* _WHAT TO DO_: Do these statements agree with the text on the El Morocco Supper Club below? For each, answer yes or no and quote the exact words that decide it: (a) the club kept its Wilkinson Boulevard location for as long as it operated; (b) Bill Cartledge both owned and managed the club; (c) the club was to be open six nights a week.

* _DOCUMENT SEGMENT_:
The El Morocco Supper Club opened on Wilkinson Boulevard (“on the outskirts of the city”) in 1946 and offered live music, dinner and dancing. At some point the club moved to a new location on Orr Road where it operated until the 1970s.
Here’s an October 1946 Charlotte Observer story about the grand opening - then be sure to click through the slideshow at the bottom.
El Morocco’s Opening Set
Charlotte’s Newest Night Club Will Greet Public Tonight at 6 O’Clock
Charlotte’s newest night club, El Morocco, advertised as the finest in the South, has its formal opening tonight at 6 o’clock, with Buddy Hisey and his orchestra coming here from the Tampa Terrace hotel as the principal entertaining attraction.
The club, on the south side of the Wilkinson boulevard on the outskirts of the city, will be open seven nights a week, from 6 p.m. to 3 a.m.
The club management promises that name bands will play regularly for dancing and that the entertainment at all times will be of high quality. Bill Cartledge is owner-manager of the club.

* _RAW DATA_:
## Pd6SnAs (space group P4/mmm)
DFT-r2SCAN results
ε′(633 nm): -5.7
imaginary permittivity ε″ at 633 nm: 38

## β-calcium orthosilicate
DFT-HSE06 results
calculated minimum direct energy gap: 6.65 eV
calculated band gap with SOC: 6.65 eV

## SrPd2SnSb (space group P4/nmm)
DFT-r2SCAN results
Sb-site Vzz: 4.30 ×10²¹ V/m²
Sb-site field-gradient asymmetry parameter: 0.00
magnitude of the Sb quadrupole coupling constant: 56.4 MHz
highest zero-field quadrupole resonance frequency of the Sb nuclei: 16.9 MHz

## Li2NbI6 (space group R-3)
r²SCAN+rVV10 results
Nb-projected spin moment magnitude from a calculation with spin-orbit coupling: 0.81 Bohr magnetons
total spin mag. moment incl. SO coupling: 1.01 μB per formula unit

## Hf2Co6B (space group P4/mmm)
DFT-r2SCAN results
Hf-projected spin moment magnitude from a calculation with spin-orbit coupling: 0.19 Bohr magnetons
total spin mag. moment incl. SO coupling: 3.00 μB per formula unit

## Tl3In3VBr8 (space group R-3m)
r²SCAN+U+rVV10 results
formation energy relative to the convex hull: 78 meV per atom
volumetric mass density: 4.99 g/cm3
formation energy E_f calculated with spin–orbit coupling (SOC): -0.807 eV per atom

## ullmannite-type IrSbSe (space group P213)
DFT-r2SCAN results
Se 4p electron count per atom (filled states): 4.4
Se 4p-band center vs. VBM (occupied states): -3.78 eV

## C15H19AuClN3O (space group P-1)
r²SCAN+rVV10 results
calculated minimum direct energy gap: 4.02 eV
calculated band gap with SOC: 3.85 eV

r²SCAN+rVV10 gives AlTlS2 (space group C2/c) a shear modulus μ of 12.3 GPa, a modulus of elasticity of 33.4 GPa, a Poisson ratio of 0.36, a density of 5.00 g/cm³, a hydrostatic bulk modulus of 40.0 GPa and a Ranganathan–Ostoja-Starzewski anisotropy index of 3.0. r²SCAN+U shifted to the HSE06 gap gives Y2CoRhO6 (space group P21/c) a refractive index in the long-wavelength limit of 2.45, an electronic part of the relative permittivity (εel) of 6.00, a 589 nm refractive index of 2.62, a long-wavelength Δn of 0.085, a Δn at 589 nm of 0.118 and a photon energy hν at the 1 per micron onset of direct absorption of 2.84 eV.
---
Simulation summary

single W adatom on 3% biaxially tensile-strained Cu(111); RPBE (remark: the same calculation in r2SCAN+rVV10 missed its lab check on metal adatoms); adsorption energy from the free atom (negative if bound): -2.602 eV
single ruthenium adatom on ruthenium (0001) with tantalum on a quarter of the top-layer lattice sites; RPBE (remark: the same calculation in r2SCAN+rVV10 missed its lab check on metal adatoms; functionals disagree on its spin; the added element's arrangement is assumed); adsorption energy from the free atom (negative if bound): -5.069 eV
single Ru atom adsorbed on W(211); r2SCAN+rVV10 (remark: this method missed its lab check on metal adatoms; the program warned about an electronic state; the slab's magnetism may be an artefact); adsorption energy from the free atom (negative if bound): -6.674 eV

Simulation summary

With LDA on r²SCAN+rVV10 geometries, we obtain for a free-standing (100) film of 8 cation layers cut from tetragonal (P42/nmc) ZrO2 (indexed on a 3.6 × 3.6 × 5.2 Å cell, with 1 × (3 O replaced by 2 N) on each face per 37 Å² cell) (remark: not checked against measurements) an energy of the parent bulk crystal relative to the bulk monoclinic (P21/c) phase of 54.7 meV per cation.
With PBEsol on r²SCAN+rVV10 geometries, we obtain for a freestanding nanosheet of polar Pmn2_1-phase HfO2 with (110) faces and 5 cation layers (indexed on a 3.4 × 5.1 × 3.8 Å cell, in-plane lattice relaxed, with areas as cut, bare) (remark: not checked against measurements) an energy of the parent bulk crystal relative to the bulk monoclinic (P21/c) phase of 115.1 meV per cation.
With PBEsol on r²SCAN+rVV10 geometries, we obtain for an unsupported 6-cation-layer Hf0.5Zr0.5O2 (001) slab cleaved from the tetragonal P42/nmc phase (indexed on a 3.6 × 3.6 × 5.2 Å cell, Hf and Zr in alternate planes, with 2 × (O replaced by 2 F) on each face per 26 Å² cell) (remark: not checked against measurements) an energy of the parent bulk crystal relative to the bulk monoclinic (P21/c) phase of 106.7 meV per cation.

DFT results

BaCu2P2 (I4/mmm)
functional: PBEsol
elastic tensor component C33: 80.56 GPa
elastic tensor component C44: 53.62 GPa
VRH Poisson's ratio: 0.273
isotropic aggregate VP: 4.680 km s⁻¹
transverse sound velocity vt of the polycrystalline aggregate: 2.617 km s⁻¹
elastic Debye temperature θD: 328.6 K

* _RESULT_:
(a) No: "At some point the club moved to a new location on Orr Road where it operated until the 1970s."
(b) Yes: "Bill Cartledge is owner-manager of the club."
(c) No: "will be open seven nights a week"